June 29, 2009

Fetch me a Porcupine and a Banana STAT!

 Rand Simberg links to this very good piece on 5 fallacies of happiness.
Read the whole thing. It tangentially segues into the content below the fold...which is just diary stuff.


About a month ago I learned that the difficulty I had in registering for Summer and Fall classes was NOT due to some unresolved debt. I was missing a pre-requisite. You see, I had taken freshman chemistry my freshman year. Unfortunately, in the intervening years, the course designations have changed a bit. Chem 115 is now required for science majors, not Chem 111. This means that I can't sign up for ANY of the upper level Oceanography courses I need until I take freshman chemistry...a two semester class...meaning in turn that I can only take the last 3-5 upper division classes AFTER next spring.
Fudge...
How, you may ask, was I able to take these 300 level courses? Well, this is such a subtle screw up that neither the adviser nor the computer caught it until this past semester, when the ODU registration computer finally noticed.

No doubt its ability to grasp such arcane issues is a sign that it is becoming self aware and will soon try to kill us all....but that that is of limited concern to me right now, because , as they say at the link above...

It Gets Worse.
The Oceanography department was sympathetic and I'm (mercifully) not loosing any of the courses I've taken the last few years. However, I do need to get this prerequisite out of the way.
This is an Evil University Bureaucrat thing not a College of Oceanography thing.
SO...
With next semester free of anything but Japanese and freshman chemistry, I decided to look into a double major, rather than a major and a minor. I've almost completed my minor, so if my graduation plans for spring are fuxxored, I figured I could at least look into making my Asian studies minor a full major. It seemed doable by filling out the vast empty spaces in my schedule over the fall and spring. So I sat down with the head of the Asian studies department and we went over my transcript...and that's when it got worse....

Art via

You see chillllren....when I first went to ODU in 1989, I tested out of several classes. I got a 5 on the history AP test for instance. I also transferred in with about 25 credits from two semesters at a community college, because... you see...I am a cheap rat bastard.

== Check your understanding ==
1. Answer these from the blog post dated June 29, 2009:
(a) Who links to the piece on 5 fallacies of happiness?
(b) Which course is now required for science majors?
(c) What score did the writer get on the history AP test?
2. List each season of the year that the blog post mentions by name, giving each one once.

== Records ==

First-principles data

Calculations on the (11-21) ZrNiSn surface (P-62m) (no spin) with r2SCAN meta-GGA yield a surface energy σ of 1.3 J/m^2.

With r2SCAN meta-GGA, we obtain for KCuGeP2 (I-4m2) a magnetization M of 0.0 μ_B/atom.

With r2SCAN meta-GGA, we obtain for Ti2Mo2SnC3 (P6_3/mmc) an atomic volume of 12 Å³/atom.

Calculations on SmMnSi2 (Cmcm) with r2SCAN meta-GGA (remark: 4f moments left out) yield a magnetization M of 0.0 μ_B/atom. As measured, it has a saturation moment per atom of 0.475 μB (powder, 4.2 K, magnetisation extrapolated to infinite field).

With r2SCAN meta-GGA, we obtain for LiMo2O6 (P4_2/mnm) a calculated bandgap of 0.0 eV.

Calculations on YGa3Te6 (P-31c) with r2SCAN+rVV10 yield a magnetization M of 0.0 μ_B/atom.

Calculations on NaNb9W4S2 (P4/mmm) with r2SCAN meta-GGA yield an enthalpy of formation of -0.3 eV atom⁻¹.

Calculations on CaPtSiO5 (Pbam) with HSE06 hybrid DFT yield a calculated smallest direct gap of 3.28 eV.

Calculations on TbCuTeS (P21/c) with HSE06 hybrid DFT yield an atomic volume of 22 Å³/atom.

With r2SCAN+rVV10, we obtain for the (010) surface of BaHf2SnS6 (Pmc21) a surface energy σ of 0.2 J/m^2.

With BEEF-vdW against the same mixture relaxed again, we obtain for NdFeSi (P4/nmm) (compare: mixture) a formation energy from competing phases (BEEF-vdW) of -20 meV/atom.

With r2SCAN+rVV10, we obtain for the (021) alpha-PbO2-type GeO2 surface (remark: about 0.6 eV less on a face of like energy) a semilocal EA of 5.91 eV and a semilocal ionization energy of 8.80 eV.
Crystal, Space group, Case, Theory, Result, lab value
cubic CsKAgScCl₆, No. 216, -, r2SCAN, unit-cell parameter a 10.39 Å, -
In3GaSe3S, P3m1, "Pb substituting for Ga, 1 in 4", r²SCAN+D3(BJ), unit-cell parameter a 3.960 Å; lattice constant c 16.63 Å; average distance from the impurity site to the 4 nearest atoms 2.834 Å; volume change per atom 2.452 %, -
trirutile MgBi₂O₆, -, -, r2SCAN, unit-cell parameter a 4.843 Å; lattice constant c 9.760 Å; mass per unit volume 7.809 g/cm³; average nearest-neighbor distance 2.087 Å; average nearest-neighbor distance around Bi (CN = 6) 2.106 Å, "a = 4.826, c = 9.719 Å (powder)"
beta-Ga₂O₃, -, -, PBEsol, unit-cell parameter a 12.28 Å; cell length b 3.050 Å; lattice constant c 5.814 Å; interaxial angle β in the conventional cell 103.7 degrees, "a = 4.982, c = 13.433 Å (298 K, on the paper's own axes)"
monoclinic Si₅C₃Ge₂, No. 5, -, PBEsol, unit-cell parameter a 10.59 Å; cell length b 4.826 Å; lattice constant c 7.549 Å; mass per unit volume 3.844 g/cm³; average nearest-neighbor distance 2.011 Å; interaxial angle β in the conventional cell 133.9 degrees, -
trigonal SnSi₃C₂Ge₂, No. 156, -, PBE, unit-cell parameter a 3.644 Å; lattice constant c 12.11 Å; mass per unit volume 4.439 g/cm³; average nearest-neighbor distance 2.080 Å; shortest interatomic distance d_min 1.889 Å, -
hexagonal LaH₂F, No. 191, "oxygen-for-hydrogen substitution, 6.25% O", PBEsol, unit-cell parameter a 4.155 Å; lattice constant c 4.613 Å; average distance from the impurity site to the 6 nearest atoms 2.389 Å; volume change per atom 0.886 %, -
monoclinic Sc₂GeSiO₇, No. 8, "nitrogen-for-oxygen substitution (site 3 of 5), 7.14% N", r2SCAN, unit-cell parameter a 6.587 Å; cell length b 8.651 Å; lattice constant c 4.844 Å; average distance from the impurity site to the 2 nearest atoms 1.726 Å; volume change per atom 1.159 %, -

CrFePt2 (space group Pmm2) / DFT-PBEsol (remark: not the ground state; doubtful) / cell volume per atom: 13 Å^3/atom
Fr2NaLiSe2 (space group P-4m2), +3% uniaxial strain along [100], other dimensions held / r2SCAN+rVV10 / calculated lowest direct band-gap energy E_dir: 2.268 eV
Ag2BiPO6 (space group C2/m) / hybrid DFT (HSE06) / cell volume per atom: 14 Å^3/atom
Gd3Pb7 (space group #65) / PET-OMat-S (machine-learned potential) / cell volume per atom: 30 Å^3/atom
ScGa2AlN4 (space group Pm), at 6 GPa / DFT-PBEsol (remark: doubtful) / hole effective mass (harmonic mean over directions): 1.150 m0
C2HCl5 (space group Pnma), at 1 GPa / rVV10 / hole effective mass (harmonic mean over directions): 2.639 m0
CrCo8 (space group #139), uniaxial [100] strain of +2.4% / SevenNet-0 (machine-learned potential) / cell volume per atom: 11 Å^3/atom
triclinic Mg2V2O7, ε_biax = -3% in the (001) plane / DFT (r2SCAN) (remark: doubtful) / electron effective mass m*: 5.00 m0
Pb5Sn2Te7 (space group #71), Immm configuration, 29% heteroatomic pairs / hybrid DFT (HSE06) / calculated band gap: 0.8 eV
Ru2CuAl6 (space group #12) / DFT-PBEsol / calculated band gap: 0.0 eV
La3Rh4Ge4 (space group #71), ε_biax = -1.5% in the (001) plane / PET-OMAD-S (machine-learned potential) / elastic strain energy: 3.321 meV per atom / average of the two in-plane principal stresses (tension taken as positive): -1.961 GPa
MgPd5Al4 (space group #123), ε_biax = -2% in the (100) plane / DFT-PBEsol (remark: doubtful) / elastic strain energy: 4.908 meV per atom
Hf3ZrS2Se6 (space group #156) / MACE-MPA-0+D3(BJ) (machine-learned potential) / incompressibility: 34 GPa
Na5NpO6 (space group #12), ε_biax = +2.25% in the (100) plane / hybrid DFT (HSE06) / calculated band gap: 3.3 eV
BaZnAsF (space group #129) / MS0 / formation energy: -2.0 eV/atom
Mo4WAl (space group #12), +2% equibiaxial strain in (001), other strain components zero / HSEsol+SOC / DOS near EF (about ±0.2 eV): 0.414 states/eV per atom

Calculations on a (100)-oriented SnGeO₄ surface (space group #82) with r2SCAN+rVV10 yield an IP of 8.51 eV.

DFT results

At the DFT-r2SCAN level, Ca3Ni4As4 in Immm shows a mean ε2 of the transitions between bands from 800 to 2500 nm of 17.4, a mean absorption of a small sphere in water from 700 to 1350 nm of 8.2 μm² per μm³ and a mean absorption of a small sphere in water from 400 to 700 nm of 14.2 μm² per μm³.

Simulation summary

## NiRh2Te4 (C2/m)
r2SCAN results
average volume per atom: 21.7 Å³/atom

## CuDySi₃ (I4mm, #107)
r2SCAN results
average volume per atom: 16.5 Å³/atom

## P₂SSi₆ (Pmma, #51)
r2SCAN results
average volume per atom: 23.2 Å³/atom

## C₂N₁₀Na₂Th₅ (P3̄m1, #164)
r2SCAN results
average volume per atom: 16.1 Å³/atom

## Zn3AsI3 (Cmc21)
r2SCAN results
average volume per atom: 31.2 Å³/atom

## F₆KKr₂P (Fm3̄m, #225)
r2SCAN results
average volume per atom: 18.8 Å³/atom

## AlClO (Pmmn, #59)
r2SCAN+D4 results
average volume per atom: 14.8 Å³/atom
measured: volume 16.71 Å³/atom (diffraction)

## Co₂Ge₂Tb (I4/mmm, #139)
LDA results
average volume per atom: 14.8 Å³/atom
measured: volume 16.00 Å³/atom (diffraction)

## As₄Ni₃Np₂ (Pm, #6)
r2SCAN results
average volume per atom: 17.5 Å³/atom

## Ca2TiS4 (Cmm2)
r2SCAN results
average volume per atom: 24.2 Å³/atom

## BaS₂Sn (P2₁/m, #11)
vdW-DF-cx results
average volume per atom: 28.4 Å³/atom
measured: BaS2Sn (P21/c): volume 28.57 Å³/atom (diffraction)

## BaLa3Sb2 (P4/nmm)
PBE results
average volume per atom: 35.6 Å³/atom

## KSr2Br5 (I4/mcm)
r2SCAN results
average volume per atom: 32.4 Å³/atom

## orthorhombic perovskite H₃MgNa
r2SCAN results
average volume per atom: 11.0 Å³/atom
measured: volume 11.38 Å³/atom (diffraction)

## Cu₂GaZn (P4/nmm, #129)
r2SCAN results
average volume per atom: 12.8 Å³/atom

## rocksalt AsCe
PBE results
average volume per atom: 26.8 Å³/atom
measured: volume 27.82 Å³/atom (diffraction)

== Responses to the tasks ==
1.
(a) Rand Simberg
(b) Chem 115
(c) 5

2.
Summer
Fall
Spring